Politicians, environmentalists and bureaucrats from around the region and Washington are scrambling to get Christie to change his mind — and keep the funds headed for the Hudson.

But the governor says that although he is pro-transit, he must also be fiscally responsible. The headline on his official website announcing his decision to terminate the project read: “Christie administration enforces budget discipline and protects New Jersey taxpayer dollars.”

Many say that this is a political ploy by a governor with national aspirations who doesn’t want to raise the state’s gasoline tax, which at 14 cents per gallon is the third-lowest in the nation, to pay New Jersey’s share of the tunnel costs. ( California’s gasoline tax is 18 cents; New York’s is 31.9.) Christie has spent the last month campaigning for Republicans across the country.
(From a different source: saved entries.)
- In3Ir2Ti7 (space group No. 65): ML-r²SCAN shear modulus G 61 GPa
- Mg2Mn3O8 (100) (space group No. 12), from the bulk band edges: ML-HSE06 ionisation energy 6.57 eV
- tricalcium silicate (Ca3SiO5) (space group No. 130), (101) slab: ML-r²SCAN specific surface energy 1.15 J/m^2
- IrNPr3 (space group No. 221): ML-HSE06 (remark: 4f levels left out) estimated VBM–CBM gap 0.00 eV
- Mg0.0625Cd0.0625Zn0.875O/Mg0.125Cd0.25Zn0.625O on ZnO(0001): ML-HSE06 + SOC (remark: this method failed a lab check) band offset CBM(second layer) − CBM(first layer) -0.32 eV
- amorphous Zr80Co20 oxide: ML-r²SCAN with HSE06's shift (remark: a learned potential made the glass; this method failed a lab check) estimated Tauc gap 4.41 eV
- P63/mmc Ta2GaC(0001) on Pmmn CuTe(001): ML-r²SCAN+rVV10 (remark: this method failed a lab check) ideal work of separation 2.16 J/m^2
- Ga8Ge9S83 glass: an ML model of a learned potential mass density ρm 2.30 g/cm3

About this time last year, the former prosecutor was in his first run for governor. His platform included support for the new Hudson rail tunnel, which had broken ground in the spring of 2009 and had been in the planning stages for almost two decades. Like most leaders in the region, Christie touted its benefits: It would create 6,000 construction jobs, take an estimated 22,000 cars off the road and reduce delays at the George Washington Bridge and Lincoln Tunnel.

In recent years, the project had also developed the rarest of new features: bipartisan support.
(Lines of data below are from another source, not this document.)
Estimates, from a fitted model

Columns: ML-estimated elastic constant C44 [GPa]; ML-estimated mean atomic volume [Å³]
Ti0.25Ta0.75C0.91 195, 10.9
Ga0.23Pt3.77 74, 15.1
Pb3CoNb2O9 54, 13.3
Nb3Cu2 (space group I4/mmm) 59, 15.6
Kr0.95H0.05 2.81, 42
Co54Ba23Al23 12.7, 20
Ba0.4Te0.6 11.4, 39
La1.8Pr0.2C3.025 (space group I-43d) 34.1, 17.0
Ti0.48V0.52 38.2, 15.7
Mn0.8Cu0.2F2 32.9, 12.3
Cs4CdBr6 4.83, 40
Ga5Si3 38.2, 19.1
Zn0.25Ga2Ni0.75O4 96, 10.2
KCaTlH4F8 9.9, 13.1
ZrSnO4 85, 11.8
SrBeF4 25.4, 12.6
Al0.8Fe6.32W0.8096Ti0.0704 125, 12.3
O5Si3 19.1, 14.4
Ta0.98Hf0.02C0.99 194, 11.0
Ta3Ge 72, 17.1
Tl3SbI6 9.4, 41
SrSnF6 15.4, 17.2
KNiBr3 5.6, 28
Au0.56Pd0.44 (space group Fm-3m) 61, 15.9
AlRu8 172, 13.7
Rh2RuSn 111, 14.9
Mn0.94V0.06AlCu2 97, 13.2
Y2Ce3ZnO10 60, 13.8
Tb2Zr2O7 92, 13.2
FePSe4 10.8, 24
F2 1.66, 15.2
HfLi3 15.7, 20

Values estimated by a neural network for real and hypothetical materials (not first-principles results)

When Nb2Ni5Pt17 (F-43m) is calculated with ML-DFT-r2SCAN, the longitudinal speed of sound is 4.54 km/s.
When Mg2CrCu4Si4 (Immm) is calculated with ML-DFT-r2SCAN, the longitudinal speed of sound is 6.29 km/s.
We ran ML-DFT-r2SCAN on BaSiF6 (R-3m) and found that its longitudinal speed of sound is 4.78 km/s.
We ran ML-DFT-r2SCAN on CaPtMo4 (P-6m2) and found that its longitudinal speed of sound is 5.26 km/s.
We ran ML-r²SCAN+U on SrTi3O4 (P-3m1) and found that its longitudinal speed of sound is 7.63 km/s.
We ran ML-r²SCAN+U on SrLi3(TiO3)4 (P1) and found that its longitudinal speed of sound is 7.23 km/s.
We ran ML-r²SCAN+rVV10 on Sn2H5TlTe (P2_1/c) and found that its longitudinal speed of sound is 2.07 km/s.
We ran ML-r²SCAN+rVV10 on CdSnSbAs (Cc) and found that its longitudinal speed of sound is 3.75 km/s.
Crystal & Space group & Theory & Onset of direct absorption at 1 per μm [eV] \\
\hline
C$_{10}$H$_{12}$FAlO$_{3}$ & P2$_{1}$ & ML-r²SCAN+rVV10 shifted to the HSE06 gap & 4.6 \\
MgAl$_{10}$O$_{16}$ & R3m & ML-r²SCAN shifted to the HSE06 gap & 7.0 \\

Estimates, from a fitted model

# ML-estimated E_g [eV]; ML-estimated bulk modulus [GPa]
Bi3Ni3P5Cl6O17: 3.49, 51
GeAsH4CO4F: 4.86, 19.2
AlScSe4Sr: 2.44, 39.8
Ba1.98Cd0.02Al6S11: 4.33, 37.5
CeAsS4F0.9Cl0.1 (Pnma, no. 62): 2.04, 32.0
SrGa2Se4: 2.93, 34.5
Lu0.35Nd0.65FeO4: 1.15, 138
InAgGeSe4: 1.69, 33.8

Over time, however, its price tag had grown to $8.7 billion from $5 billion. After Christie settled into his new job in the statehouse in Trenton, he decided New Jersey could no longer afford its $2.7-billion share, plus cost overruns. Washington estimated those overruns would cost New Jersey an additional $1 billion, but Christie’s aides projected the state’s extra costs at $2 billion to $5 billion.

“I will not allow taxpayers to fund projects that run over budget with no clear way of how these costs will be paid for,” he said in the statement that canceled the project and stunned his bureaucratic partners. “Considering the unprecedented fiscal and economic climate our state is facing, it is completely unthinkable to borrow more money and leave taxpayers responsible for billions in cost overruns.”
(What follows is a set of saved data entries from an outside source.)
## Cu₃AlSi₅ [C2/c]
ML-r2SCAN results
N(E_F): 0.193 per eV per atom

## ZnTaIr₁₄ [P4/mmm]
ML-r2SCAN results
imaginary dielectric function ε_2 (interband only) at 1 eV: 73

## AgTlCeS₃ [P2₁/m]
ML-r2SCAN+rVV10 shifted to the HSE06 gap results
birefringence Δn at long wavelengths: 0.228

## SrTiN₂ [P4/nmm]
ML-r2SCAN results
highest infrared-active longitudinal optical mode frequency: 863 cm-1

## Y₂Nb₂Sn₃ [C2/m]
ML-r2SCAN results
plasma frequency along the direction where it is highest: 2.67 eV

## La₅Pd₂C [I4/mcm]
ML-r2SCAN results
minimum plasma frequency: 1.89 eV

## YCu₂Sb₂O₄Se₂ [I4/mmm]
ML-r2SCAN+rVV10 results
imaginary part of the dielectric function at 633 nm: 3.8

## Sr₃Ti₇Si₂N₁₄ [Amm2]
ML-r2SCAN+rVV10 results
modulus of elasticity in tension: 216 GPa

## V₄CuAu₂Zn [R-3m]
ML-r2SCAN results
imaginary dielectric function ε_2 (interband only) at 0.5 eV: 57

## V₆TeSe [I-4m2]
ML-r2SCAN results
CIE L*: 81.4

## HgMnTe₃O₁₂ [R-3]
ML-r2SCAN+U results
mean atomic volume: 12.8 Å^3/atom

## YZn₂Al₂ [P-42m]
ML-r2SCAN results
minimum unscreened plasma energy over polarizations: 4.28 eV

## LiAl5Se8 [P-42m]
ML-r2SCAN+rVV10 results
predicted V(∂E_g^dir/∂V): -1.36 eV

## YSc₅Ir₆ [Cmmm]
ML-r2SCAN results
bulk modulus −V(∂P/∂V): 175 GPa

## AlNb₃O₉(001) slab [P2₁]
ML-r2SCAN results
offset of occupied surface levels above the VB edge: 0.375 eV

## Ta₂W₃Re₂ [I4/mmm]
ML-r2SCAN results
cohesive energy with SOC: 7.64 eV per atom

The next day, the Obama administration’s transportation secretary, Ray LaHood, a former Republican congressman from Illinois, was on a plane for Trenton, where he spent several hours huddled privately with Christie and his staff “to discuss a path forward on the ARC tunnel project,” according to a statement.

After the meeting, Christie agreed to postpone his final decision for two weeks. Local media reported that he was hoping the federal government would ante up more money.

If Christie kills the project, New Jersey first has to pay a sort of cancellation fee — about $300 million — but then gets back its $2.7-billion share. Christie has said he would use it on road and bridge work and to replenish New Jersey’s anemic transportation fund.

Discussing Christie’s about-face, Thomas K. Wright, executive director of Regional Plan Assn., a think tank that studies the area, could barely contain his fury. “The governor doesn’t really seem to be interested in addressing cost overruns,” Wright said. “It seems he’s more interested in getting the money back that he’s dedicated to this project and using it to fix bridges and fill potholes. Or this is a fantastic brinksmanship.”